(EXERCISE OBJECTIVE)
Select all lines in the records that include "dimensions".

(Stored entries)
▼
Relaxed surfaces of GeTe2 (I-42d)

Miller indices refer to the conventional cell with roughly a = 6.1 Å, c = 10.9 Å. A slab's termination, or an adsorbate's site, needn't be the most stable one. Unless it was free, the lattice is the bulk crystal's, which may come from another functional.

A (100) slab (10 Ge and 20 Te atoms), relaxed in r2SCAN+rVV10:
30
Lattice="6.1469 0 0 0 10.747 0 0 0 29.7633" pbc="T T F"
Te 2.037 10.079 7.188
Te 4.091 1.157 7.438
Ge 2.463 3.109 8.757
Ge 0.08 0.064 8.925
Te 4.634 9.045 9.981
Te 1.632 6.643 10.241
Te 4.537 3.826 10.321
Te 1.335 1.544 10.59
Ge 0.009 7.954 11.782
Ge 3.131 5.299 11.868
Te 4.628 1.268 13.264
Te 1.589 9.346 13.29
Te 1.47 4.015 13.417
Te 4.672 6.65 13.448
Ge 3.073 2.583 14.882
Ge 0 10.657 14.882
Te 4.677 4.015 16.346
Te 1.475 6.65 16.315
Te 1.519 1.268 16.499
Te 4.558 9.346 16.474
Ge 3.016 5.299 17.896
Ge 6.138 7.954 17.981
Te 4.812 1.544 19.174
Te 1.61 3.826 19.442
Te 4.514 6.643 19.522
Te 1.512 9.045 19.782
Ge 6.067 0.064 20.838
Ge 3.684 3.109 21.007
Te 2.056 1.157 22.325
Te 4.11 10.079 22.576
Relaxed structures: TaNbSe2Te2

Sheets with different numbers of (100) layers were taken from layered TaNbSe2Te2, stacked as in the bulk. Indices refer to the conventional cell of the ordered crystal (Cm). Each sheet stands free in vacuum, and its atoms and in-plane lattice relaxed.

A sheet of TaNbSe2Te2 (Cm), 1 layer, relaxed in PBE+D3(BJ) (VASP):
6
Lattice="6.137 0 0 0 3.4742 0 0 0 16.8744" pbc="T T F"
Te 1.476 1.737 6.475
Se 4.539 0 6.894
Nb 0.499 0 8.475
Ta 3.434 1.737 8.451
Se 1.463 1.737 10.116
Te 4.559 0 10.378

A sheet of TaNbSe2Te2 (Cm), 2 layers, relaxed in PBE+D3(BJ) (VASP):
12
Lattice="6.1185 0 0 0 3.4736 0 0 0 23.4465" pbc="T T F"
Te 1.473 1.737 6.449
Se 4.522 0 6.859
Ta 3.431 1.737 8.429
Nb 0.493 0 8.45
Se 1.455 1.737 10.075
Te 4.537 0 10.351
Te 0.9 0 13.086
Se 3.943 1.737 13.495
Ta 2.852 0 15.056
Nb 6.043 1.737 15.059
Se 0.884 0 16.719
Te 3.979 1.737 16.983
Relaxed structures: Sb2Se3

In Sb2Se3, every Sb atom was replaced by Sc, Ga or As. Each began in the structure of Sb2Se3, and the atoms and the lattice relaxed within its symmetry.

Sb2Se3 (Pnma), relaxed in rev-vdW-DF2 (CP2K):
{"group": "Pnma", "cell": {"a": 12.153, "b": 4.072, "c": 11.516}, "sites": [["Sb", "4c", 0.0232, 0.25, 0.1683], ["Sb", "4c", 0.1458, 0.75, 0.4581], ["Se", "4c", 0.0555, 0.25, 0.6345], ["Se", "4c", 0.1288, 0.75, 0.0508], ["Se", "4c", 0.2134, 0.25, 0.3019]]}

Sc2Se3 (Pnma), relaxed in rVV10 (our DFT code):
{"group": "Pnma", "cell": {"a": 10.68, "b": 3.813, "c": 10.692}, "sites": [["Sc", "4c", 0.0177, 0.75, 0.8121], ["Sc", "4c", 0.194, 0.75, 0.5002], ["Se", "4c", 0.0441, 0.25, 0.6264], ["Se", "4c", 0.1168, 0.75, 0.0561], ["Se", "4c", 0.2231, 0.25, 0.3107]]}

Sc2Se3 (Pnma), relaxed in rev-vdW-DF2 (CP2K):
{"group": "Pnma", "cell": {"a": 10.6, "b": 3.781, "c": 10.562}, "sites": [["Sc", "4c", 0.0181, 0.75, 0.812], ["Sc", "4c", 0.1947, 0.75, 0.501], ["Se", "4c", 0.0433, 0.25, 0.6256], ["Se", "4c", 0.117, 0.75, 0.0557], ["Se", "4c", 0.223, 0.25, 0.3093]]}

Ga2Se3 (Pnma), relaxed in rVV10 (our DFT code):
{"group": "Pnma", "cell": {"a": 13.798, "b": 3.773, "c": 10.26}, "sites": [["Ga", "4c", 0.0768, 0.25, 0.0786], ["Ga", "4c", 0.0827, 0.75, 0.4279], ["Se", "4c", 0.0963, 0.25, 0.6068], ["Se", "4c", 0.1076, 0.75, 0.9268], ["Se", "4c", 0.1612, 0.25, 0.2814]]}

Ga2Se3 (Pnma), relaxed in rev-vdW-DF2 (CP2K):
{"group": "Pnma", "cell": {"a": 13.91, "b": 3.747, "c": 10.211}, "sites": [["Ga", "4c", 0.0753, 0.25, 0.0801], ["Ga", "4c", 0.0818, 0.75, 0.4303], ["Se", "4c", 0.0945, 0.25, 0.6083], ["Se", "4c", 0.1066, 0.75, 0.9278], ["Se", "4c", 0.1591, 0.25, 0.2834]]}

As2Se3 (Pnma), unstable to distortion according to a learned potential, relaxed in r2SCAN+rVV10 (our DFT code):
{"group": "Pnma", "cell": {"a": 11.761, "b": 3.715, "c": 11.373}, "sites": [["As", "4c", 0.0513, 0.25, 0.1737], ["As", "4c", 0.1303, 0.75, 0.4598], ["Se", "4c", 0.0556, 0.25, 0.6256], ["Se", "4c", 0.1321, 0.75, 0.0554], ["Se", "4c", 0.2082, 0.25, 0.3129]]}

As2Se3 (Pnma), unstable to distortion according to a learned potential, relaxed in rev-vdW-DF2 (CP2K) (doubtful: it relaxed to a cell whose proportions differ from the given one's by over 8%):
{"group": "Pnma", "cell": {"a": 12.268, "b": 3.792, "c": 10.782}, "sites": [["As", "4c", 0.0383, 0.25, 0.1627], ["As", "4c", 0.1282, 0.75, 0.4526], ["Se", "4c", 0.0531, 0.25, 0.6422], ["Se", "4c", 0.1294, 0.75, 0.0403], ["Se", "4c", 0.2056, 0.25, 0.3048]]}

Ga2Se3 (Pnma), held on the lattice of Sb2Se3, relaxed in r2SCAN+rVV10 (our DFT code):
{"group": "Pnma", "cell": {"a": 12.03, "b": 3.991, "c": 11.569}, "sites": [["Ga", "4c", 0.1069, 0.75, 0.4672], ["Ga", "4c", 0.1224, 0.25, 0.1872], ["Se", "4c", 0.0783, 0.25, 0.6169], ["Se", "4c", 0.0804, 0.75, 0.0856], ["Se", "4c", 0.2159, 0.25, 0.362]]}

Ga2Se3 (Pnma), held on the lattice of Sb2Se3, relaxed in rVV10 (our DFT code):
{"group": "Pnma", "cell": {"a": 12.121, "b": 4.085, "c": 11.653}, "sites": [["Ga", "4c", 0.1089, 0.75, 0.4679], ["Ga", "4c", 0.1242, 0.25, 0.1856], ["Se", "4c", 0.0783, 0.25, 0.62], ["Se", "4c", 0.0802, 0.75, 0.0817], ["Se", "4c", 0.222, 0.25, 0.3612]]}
▲
▼
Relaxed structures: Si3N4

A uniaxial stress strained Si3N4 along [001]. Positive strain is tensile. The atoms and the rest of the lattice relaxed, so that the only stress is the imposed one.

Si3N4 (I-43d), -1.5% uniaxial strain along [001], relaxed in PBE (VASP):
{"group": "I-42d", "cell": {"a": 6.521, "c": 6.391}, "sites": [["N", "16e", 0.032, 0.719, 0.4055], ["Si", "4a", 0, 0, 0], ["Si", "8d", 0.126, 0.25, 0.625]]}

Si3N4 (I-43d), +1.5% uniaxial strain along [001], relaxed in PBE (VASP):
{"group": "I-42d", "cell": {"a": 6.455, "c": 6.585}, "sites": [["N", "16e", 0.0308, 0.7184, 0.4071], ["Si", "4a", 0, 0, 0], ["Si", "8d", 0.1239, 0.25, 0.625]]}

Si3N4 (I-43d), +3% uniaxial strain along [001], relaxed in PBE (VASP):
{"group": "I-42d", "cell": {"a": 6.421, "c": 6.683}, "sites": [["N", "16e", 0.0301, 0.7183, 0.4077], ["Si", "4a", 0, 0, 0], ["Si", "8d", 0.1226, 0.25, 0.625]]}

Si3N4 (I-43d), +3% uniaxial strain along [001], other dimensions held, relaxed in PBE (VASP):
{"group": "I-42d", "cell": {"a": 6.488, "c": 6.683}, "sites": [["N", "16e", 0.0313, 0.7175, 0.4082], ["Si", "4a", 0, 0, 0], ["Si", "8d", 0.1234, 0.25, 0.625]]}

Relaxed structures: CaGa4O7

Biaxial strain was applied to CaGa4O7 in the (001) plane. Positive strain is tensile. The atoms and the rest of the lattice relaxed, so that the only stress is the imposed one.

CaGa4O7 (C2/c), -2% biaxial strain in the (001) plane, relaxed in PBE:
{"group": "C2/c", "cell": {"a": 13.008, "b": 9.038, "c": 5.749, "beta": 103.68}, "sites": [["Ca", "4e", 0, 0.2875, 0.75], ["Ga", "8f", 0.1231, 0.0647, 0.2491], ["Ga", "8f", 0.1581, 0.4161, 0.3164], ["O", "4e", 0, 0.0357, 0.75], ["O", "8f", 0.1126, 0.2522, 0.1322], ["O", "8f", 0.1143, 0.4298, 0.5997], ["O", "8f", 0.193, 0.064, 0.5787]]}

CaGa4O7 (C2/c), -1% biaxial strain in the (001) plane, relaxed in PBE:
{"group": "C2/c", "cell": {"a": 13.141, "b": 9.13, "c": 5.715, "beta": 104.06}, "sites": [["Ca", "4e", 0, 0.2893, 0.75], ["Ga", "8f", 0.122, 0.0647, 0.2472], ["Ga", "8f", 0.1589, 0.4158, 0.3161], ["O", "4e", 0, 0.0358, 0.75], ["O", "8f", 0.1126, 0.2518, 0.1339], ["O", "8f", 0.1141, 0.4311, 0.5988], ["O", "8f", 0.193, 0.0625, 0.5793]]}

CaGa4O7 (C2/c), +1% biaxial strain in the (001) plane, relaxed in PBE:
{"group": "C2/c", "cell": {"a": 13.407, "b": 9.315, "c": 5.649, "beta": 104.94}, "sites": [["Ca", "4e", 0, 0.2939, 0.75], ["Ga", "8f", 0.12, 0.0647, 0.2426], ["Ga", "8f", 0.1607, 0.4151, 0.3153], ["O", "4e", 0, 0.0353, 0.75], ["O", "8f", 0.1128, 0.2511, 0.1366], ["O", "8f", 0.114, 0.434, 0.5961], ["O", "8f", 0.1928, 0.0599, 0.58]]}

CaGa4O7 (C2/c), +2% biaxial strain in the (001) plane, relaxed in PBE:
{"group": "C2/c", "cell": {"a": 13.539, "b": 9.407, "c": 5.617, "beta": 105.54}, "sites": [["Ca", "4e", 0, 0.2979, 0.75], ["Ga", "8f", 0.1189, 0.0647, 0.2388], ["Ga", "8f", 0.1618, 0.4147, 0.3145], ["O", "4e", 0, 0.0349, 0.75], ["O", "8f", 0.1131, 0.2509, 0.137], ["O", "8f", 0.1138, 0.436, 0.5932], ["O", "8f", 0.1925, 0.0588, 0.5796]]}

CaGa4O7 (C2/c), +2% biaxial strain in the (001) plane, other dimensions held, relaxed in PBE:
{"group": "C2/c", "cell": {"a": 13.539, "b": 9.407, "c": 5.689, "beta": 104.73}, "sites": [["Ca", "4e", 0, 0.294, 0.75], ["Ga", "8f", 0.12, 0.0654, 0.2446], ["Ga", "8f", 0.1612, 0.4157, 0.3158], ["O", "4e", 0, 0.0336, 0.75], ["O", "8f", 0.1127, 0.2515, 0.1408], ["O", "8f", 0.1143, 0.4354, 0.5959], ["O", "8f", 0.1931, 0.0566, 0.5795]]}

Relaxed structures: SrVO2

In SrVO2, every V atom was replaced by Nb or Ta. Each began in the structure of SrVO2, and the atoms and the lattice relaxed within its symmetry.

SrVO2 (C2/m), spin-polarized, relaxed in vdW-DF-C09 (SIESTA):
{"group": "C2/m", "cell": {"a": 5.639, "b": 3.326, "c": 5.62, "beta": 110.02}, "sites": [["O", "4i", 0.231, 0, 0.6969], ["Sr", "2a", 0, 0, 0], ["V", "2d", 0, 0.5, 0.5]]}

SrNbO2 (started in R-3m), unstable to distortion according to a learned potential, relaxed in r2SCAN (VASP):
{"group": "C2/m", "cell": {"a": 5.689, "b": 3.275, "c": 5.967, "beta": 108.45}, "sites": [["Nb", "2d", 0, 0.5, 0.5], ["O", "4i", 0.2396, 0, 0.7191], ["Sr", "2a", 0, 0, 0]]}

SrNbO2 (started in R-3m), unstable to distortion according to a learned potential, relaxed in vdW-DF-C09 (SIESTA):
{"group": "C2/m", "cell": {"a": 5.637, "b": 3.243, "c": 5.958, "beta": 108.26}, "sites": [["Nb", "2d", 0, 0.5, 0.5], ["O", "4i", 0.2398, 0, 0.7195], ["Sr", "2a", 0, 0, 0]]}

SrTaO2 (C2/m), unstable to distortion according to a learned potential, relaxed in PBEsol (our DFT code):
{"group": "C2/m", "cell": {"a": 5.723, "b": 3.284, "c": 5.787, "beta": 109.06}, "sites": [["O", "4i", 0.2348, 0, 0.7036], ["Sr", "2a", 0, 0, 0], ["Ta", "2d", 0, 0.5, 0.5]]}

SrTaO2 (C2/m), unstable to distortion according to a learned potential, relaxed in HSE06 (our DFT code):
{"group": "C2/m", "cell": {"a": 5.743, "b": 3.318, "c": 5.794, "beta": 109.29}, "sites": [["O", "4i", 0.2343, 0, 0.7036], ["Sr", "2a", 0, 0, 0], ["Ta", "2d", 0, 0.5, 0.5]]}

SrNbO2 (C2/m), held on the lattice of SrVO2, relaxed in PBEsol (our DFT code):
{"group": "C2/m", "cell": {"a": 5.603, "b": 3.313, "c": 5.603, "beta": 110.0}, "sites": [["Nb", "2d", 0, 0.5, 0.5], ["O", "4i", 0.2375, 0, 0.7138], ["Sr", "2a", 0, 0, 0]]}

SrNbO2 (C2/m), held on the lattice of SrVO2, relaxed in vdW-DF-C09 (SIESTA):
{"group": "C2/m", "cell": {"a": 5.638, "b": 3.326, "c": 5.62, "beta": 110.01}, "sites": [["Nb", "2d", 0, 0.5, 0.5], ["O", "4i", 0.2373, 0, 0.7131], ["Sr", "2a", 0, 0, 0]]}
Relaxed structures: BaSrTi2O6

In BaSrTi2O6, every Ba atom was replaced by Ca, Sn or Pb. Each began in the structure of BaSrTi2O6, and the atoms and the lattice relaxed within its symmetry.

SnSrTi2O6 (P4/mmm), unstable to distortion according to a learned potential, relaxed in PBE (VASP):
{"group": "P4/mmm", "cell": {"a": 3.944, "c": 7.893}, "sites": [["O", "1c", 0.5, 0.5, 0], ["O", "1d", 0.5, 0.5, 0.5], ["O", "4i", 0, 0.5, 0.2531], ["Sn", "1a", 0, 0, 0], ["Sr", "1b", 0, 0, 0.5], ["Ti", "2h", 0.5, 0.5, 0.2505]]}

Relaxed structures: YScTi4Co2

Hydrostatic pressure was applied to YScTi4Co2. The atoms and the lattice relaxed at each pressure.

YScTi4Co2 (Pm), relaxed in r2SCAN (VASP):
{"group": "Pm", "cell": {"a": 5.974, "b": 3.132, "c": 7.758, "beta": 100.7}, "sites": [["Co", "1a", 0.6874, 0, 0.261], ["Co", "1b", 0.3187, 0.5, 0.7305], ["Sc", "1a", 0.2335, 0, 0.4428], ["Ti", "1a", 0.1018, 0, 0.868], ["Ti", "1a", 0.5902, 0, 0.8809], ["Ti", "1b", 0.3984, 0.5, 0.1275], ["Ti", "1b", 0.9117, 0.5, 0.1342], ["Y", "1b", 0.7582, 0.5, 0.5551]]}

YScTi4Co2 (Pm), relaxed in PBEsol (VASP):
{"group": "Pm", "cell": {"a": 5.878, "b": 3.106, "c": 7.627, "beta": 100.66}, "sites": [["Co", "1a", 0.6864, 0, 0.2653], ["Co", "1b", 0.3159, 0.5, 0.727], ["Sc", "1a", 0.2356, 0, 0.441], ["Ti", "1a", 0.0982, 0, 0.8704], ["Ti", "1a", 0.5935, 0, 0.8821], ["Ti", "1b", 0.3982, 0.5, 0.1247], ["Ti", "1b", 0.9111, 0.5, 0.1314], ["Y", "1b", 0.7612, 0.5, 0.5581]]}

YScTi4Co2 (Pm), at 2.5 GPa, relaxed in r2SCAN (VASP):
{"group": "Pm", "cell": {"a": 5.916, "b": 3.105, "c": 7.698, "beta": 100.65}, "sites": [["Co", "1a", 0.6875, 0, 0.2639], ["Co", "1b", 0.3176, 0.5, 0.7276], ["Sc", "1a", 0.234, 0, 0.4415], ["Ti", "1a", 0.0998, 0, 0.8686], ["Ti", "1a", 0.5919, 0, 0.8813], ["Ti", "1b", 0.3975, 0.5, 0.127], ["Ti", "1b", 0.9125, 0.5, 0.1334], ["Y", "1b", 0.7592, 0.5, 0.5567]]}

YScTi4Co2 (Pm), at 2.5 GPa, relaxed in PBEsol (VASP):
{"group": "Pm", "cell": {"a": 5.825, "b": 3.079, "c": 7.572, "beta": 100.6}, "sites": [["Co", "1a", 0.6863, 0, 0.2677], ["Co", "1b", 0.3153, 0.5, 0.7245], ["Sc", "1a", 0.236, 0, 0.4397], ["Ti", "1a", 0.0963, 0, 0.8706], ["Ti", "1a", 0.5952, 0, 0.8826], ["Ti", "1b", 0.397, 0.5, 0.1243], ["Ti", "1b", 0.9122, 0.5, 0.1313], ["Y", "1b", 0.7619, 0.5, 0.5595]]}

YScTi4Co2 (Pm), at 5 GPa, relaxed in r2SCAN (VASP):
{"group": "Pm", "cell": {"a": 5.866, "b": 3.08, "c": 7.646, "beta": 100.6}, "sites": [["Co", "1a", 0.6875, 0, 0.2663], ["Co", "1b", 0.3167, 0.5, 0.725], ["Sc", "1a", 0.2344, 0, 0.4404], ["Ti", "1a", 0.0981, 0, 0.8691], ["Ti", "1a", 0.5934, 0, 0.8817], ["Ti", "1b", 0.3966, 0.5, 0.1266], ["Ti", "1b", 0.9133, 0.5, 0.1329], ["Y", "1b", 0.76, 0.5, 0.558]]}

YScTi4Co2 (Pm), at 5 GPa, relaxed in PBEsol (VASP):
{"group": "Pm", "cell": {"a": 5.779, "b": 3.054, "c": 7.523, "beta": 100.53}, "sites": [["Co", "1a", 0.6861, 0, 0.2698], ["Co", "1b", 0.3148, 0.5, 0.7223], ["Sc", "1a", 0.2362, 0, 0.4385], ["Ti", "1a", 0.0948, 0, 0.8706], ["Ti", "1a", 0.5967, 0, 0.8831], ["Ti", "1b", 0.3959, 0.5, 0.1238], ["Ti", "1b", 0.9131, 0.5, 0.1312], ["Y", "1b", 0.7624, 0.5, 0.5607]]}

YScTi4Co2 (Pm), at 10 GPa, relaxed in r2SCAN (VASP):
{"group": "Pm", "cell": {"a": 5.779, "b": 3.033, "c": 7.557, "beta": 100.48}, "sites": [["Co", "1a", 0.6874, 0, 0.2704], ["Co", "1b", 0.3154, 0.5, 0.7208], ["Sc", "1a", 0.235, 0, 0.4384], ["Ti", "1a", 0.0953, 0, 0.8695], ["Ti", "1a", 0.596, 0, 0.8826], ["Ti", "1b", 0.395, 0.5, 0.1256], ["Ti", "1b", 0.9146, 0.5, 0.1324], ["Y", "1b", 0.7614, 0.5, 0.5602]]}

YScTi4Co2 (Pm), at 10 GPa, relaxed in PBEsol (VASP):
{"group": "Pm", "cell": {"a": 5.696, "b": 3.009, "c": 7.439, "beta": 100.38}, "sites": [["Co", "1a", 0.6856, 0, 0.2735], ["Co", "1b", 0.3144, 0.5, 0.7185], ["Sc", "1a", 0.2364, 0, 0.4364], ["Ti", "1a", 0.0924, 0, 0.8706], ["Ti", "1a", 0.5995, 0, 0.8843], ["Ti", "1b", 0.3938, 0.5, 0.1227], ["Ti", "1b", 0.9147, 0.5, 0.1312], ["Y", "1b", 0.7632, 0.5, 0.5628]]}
▲
▼
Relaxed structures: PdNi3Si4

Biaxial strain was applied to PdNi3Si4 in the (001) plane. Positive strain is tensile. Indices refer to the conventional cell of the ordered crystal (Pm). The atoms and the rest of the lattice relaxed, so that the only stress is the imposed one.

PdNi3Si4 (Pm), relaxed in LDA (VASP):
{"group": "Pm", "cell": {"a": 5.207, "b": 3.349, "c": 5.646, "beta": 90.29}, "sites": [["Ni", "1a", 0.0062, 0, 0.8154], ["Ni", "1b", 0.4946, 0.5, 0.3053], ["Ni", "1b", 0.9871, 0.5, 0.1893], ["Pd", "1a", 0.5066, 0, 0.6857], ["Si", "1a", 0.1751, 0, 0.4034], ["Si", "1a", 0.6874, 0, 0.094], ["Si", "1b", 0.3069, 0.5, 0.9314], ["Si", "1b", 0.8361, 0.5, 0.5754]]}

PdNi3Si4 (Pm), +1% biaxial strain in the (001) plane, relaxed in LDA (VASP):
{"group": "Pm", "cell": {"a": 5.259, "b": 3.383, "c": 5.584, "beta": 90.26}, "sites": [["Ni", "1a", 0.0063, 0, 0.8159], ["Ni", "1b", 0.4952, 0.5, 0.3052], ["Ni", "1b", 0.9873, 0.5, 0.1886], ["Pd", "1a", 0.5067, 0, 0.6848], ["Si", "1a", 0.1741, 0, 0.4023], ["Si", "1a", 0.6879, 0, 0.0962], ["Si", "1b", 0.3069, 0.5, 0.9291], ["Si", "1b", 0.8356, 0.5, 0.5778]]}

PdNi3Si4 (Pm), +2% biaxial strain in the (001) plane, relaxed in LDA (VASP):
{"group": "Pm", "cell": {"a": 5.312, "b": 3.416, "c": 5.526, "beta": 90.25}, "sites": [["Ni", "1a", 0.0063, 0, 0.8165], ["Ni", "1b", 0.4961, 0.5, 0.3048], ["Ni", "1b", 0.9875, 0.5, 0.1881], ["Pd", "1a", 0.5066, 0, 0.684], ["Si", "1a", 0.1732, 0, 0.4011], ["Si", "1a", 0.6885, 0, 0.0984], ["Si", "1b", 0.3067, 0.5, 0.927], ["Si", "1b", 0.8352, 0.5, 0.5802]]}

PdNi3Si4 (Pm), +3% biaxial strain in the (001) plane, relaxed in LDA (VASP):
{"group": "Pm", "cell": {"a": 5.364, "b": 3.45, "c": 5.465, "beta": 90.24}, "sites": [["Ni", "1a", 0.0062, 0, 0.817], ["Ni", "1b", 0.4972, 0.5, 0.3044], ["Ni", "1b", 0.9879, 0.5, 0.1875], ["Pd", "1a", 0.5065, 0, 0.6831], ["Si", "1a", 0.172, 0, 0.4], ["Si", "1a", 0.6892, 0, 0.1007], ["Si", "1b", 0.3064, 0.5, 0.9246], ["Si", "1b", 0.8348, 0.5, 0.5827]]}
▲
(EXERCISE SOLUTION)
Si3N4 (I-43d), +3% uniaxial strain along [001], other dimensions held, relaxed in PBE (VASP):
CaGa4O7 (C2/c), +2% biaxial strain in the (001) plane, other dimensions held, relaxed in PBE:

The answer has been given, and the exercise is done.